TEXT SEGMENT:
********

Distributed Systems

8 Fallacies of Distributed Computing

Цели урока

  • Know all 8 Deutsch fallacies and understand why each gets violated in production
  • Apply defense patterns: retry, circuit breaker, idempotency, service discovery
  • Understand network traffic costs and choose serialization format deliberately
  • Design systems accounting for heterogeneity and multiple administrators

Предварительные знания

  • Basic understanding of HTTP and network protocols
  • Experience working with REST APIs
  • Basic familiarity with microservice architecture

Peter Deutsch nailed down the 8 fallacies in 1994. Thirty years later, not one has shifted - and every year new companies pay millions for the same mistakes.

  • **Amazon Prime Day 2012** - network buffers saturated, millions of requests silently lost (fallacy 1)
  • **Netflix** - saved tens of millions per year after switching to Protobuf (fallacy 3)
  • **Juniper Networks backdoor (2015)** - VPN traffic intercepted inside corporate networks for years (fallacy 4)
  • **Fastly CDN outage (2021)** - 1 hour and Reddit, GitHub, Financial Times fell with a single provider (fallacy 6)
  • **Uber gRPC migration (2018)** - latency -40%, traffic -5-10x, serialization CPU usage halved (fallacies 3, 7)

Peter Deutsch and the 8 Fallacies

Peter Deutsch is one of the creators of Smalltalk and the developer of Ghostscript. In 1994, working at Sun Microsystems, he listed the first 7 fallacies on a whiteboard during a discussion about problems in distributed object systems. James Gosling (creator of Java) later added the 8th. The list was never formally published - it spread as an oral tradition and was only formally written up in 2006 by Arnon Rotem-Gal-Oz.

The Network Is Reliable and Latency Is Zero

**2012 Amazon Prime Day. Traffic spiked 4x past forecast. Network buffers saturated in seconds. Millions of requests vanished silently - no errors, just silence. Services sat waiting for replies that never came.** That is the first two fallacies playing out live: the network is not reliable, and latency is not zero. The same blind spots resurface under partitions in the CAP lesson.

********

TASK GOAL: Decide whether each of these statements agrees with the text on the fallacies of distributed computing, answering yes or no and quoting the deciding words exactly: 1. James Gosling added the eighth fallacy to the list. 2. The list was formally written up in 1994. 3. Traffic on Amazon Prime Day in 2012 rose to twice the forecast.

********

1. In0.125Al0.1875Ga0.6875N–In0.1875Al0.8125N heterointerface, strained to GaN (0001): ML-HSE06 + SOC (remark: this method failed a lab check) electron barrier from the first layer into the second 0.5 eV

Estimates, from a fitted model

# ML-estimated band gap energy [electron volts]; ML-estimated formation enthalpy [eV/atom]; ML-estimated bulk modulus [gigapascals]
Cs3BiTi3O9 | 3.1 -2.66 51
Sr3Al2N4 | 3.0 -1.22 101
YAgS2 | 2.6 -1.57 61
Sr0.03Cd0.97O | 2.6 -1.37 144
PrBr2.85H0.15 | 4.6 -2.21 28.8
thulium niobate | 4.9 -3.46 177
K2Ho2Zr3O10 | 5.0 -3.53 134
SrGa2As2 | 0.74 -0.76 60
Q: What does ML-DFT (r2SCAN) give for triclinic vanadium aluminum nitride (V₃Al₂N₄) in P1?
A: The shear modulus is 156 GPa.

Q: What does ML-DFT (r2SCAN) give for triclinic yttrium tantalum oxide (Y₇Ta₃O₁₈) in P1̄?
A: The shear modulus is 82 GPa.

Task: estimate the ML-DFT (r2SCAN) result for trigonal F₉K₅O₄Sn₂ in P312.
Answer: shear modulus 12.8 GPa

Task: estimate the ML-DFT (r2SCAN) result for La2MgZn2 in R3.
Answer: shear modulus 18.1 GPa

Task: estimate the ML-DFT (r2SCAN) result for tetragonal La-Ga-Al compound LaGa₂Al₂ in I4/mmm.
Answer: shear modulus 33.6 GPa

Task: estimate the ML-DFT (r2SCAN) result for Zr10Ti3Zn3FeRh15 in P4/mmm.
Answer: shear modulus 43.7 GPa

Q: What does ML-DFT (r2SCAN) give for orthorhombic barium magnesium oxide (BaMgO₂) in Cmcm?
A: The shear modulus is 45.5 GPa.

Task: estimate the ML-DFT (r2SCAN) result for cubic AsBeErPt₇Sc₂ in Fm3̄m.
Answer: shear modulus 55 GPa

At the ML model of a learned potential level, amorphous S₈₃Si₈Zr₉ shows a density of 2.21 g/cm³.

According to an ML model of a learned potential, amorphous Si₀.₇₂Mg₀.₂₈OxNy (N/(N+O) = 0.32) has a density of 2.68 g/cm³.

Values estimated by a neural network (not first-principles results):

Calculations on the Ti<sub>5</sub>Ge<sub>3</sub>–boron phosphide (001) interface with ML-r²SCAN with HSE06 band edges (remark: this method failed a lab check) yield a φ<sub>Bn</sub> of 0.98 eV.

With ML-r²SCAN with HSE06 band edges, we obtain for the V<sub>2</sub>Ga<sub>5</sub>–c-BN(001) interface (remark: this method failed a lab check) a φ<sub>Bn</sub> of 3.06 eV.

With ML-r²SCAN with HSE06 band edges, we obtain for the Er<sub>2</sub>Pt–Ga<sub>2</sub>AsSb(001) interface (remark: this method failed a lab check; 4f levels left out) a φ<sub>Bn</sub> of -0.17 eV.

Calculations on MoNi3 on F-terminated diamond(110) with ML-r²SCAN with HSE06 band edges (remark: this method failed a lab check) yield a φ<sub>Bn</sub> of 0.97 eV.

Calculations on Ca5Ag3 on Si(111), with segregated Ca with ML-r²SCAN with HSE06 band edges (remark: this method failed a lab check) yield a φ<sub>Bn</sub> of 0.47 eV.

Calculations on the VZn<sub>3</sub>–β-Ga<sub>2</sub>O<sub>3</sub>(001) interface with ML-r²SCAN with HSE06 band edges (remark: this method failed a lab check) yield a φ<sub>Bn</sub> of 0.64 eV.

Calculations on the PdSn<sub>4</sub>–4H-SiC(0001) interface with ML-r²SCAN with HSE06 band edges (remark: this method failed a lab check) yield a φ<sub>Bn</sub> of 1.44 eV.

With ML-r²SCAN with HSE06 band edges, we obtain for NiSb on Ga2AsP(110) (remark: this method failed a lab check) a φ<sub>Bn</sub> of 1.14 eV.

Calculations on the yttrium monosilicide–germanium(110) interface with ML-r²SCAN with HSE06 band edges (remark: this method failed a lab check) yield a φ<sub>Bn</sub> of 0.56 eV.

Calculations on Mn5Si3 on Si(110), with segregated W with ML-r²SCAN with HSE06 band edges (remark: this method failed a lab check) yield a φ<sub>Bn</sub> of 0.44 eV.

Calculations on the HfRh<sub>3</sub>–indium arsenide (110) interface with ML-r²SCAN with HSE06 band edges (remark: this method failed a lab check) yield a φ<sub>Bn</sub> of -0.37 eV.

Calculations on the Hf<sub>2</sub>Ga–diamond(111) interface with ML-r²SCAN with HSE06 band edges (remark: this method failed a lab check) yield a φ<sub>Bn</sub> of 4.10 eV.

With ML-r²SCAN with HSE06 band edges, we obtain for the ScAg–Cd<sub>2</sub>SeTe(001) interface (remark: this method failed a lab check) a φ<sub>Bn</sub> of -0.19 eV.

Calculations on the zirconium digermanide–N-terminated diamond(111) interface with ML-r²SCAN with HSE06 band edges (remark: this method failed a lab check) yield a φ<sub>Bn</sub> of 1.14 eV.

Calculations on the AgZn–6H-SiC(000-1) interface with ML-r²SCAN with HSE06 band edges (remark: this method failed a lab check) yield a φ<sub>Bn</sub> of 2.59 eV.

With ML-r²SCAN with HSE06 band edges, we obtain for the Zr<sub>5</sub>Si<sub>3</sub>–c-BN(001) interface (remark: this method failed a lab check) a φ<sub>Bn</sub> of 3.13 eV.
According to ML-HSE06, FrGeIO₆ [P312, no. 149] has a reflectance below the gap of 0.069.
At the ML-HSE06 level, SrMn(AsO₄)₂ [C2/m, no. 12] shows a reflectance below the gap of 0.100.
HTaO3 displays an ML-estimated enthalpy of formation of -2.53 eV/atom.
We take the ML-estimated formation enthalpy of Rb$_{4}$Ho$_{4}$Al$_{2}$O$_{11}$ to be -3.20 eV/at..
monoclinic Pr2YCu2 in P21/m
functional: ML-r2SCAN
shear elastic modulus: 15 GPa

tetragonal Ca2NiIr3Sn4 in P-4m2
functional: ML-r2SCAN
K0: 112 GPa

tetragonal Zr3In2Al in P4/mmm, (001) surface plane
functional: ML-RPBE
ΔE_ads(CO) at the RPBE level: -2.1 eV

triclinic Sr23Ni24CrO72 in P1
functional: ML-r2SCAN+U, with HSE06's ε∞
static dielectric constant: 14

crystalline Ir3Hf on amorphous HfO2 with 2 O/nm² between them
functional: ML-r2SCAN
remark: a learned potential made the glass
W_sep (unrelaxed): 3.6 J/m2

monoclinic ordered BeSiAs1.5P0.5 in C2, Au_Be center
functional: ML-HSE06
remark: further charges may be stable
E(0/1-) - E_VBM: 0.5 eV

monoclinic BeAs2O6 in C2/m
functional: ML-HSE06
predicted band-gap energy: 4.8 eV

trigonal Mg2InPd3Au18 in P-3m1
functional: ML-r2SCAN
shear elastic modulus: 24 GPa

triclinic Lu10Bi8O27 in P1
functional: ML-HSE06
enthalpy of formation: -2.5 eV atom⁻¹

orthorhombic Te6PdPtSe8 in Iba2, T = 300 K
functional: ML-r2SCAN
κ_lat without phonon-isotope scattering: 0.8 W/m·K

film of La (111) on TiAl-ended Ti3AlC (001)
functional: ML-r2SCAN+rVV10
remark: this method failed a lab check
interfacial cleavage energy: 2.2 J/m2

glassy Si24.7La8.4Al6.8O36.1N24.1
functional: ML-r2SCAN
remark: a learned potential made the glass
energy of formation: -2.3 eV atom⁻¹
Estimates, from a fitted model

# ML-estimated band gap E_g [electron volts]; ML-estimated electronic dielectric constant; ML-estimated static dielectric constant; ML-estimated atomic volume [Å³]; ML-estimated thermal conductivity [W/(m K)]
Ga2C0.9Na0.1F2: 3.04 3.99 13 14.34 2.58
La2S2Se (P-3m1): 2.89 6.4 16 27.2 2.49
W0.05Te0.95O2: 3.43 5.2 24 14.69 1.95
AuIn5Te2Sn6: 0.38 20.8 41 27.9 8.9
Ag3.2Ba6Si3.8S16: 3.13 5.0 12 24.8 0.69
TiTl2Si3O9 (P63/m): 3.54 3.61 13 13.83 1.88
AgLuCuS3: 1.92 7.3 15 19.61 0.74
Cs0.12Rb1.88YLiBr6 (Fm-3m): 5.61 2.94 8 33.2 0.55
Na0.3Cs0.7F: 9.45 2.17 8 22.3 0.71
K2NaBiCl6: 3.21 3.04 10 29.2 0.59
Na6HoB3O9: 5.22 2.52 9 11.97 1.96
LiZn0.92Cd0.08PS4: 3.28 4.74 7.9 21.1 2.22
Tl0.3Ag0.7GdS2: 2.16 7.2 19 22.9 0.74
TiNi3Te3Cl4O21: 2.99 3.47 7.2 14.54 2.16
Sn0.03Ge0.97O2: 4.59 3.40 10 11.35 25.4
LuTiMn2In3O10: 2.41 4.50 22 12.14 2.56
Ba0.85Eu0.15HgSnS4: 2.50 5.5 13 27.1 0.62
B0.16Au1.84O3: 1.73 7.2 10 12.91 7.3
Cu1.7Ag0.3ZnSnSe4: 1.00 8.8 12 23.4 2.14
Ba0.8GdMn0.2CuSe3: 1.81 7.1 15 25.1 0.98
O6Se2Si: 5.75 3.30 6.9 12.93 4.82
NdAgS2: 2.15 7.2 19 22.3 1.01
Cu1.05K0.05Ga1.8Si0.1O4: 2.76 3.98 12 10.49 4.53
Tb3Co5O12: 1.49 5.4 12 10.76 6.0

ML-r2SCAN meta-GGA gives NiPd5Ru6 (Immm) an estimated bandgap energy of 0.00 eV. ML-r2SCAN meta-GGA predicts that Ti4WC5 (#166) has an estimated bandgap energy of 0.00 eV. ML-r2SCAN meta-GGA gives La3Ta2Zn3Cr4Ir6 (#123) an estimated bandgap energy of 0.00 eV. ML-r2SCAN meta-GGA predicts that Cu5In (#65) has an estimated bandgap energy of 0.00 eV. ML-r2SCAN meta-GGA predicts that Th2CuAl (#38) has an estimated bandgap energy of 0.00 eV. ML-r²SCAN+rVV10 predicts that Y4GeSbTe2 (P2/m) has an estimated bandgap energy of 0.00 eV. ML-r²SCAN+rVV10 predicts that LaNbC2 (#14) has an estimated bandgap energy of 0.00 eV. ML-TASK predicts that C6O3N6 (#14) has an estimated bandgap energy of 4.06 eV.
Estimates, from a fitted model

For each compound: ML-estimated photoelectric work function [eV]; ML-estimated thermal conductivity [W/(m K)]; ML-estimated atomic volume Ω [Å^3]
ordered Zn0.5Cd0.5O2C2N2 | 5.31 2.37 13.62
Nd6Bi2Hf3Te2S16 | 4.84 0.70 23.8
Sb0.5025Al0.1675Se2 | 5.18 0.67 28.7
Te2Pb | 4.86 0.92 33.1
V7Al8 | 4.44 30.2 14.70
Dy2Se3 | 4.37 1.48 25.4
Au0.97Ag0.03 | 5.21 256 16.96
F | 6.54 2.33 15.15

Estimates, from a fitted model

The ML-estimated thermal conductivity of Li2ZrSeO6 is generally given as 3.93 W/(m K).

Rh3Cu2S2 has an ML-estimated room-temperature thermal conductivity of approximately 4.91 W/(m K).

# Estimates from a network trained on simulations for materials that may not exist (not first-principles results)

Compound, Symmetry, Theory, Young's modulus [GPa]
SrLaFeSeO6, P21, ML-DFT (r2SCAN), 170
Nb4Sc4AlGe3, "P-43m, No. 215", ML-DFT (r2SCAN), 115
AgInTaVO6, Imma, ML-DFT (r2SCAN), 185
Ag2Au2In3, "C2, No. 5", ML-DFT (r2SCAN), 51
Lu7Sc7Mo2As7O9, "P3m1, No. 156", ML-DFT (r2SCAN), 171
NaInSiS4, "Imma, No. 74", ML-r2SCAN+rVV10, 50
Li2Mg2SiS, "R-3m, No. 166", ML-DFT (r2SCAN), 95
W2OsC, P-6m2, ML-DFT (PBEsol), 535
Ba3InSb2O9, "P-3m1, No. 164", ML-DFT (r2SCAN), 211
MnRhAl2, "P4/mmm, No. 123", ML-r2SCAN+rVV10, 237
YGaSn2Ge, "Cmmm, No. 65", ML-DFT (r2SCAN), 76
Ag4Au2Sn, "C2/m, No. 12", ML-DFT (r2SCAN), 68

********

TASK OUTPUT:
1. Yes: "James Gosling (creator of Java) later added the 8th."
2. No: "was only formally written up in 2006 by Arnon Rotem-Gal-Oz"
3. No: "Traffic spiked 4x past forecast."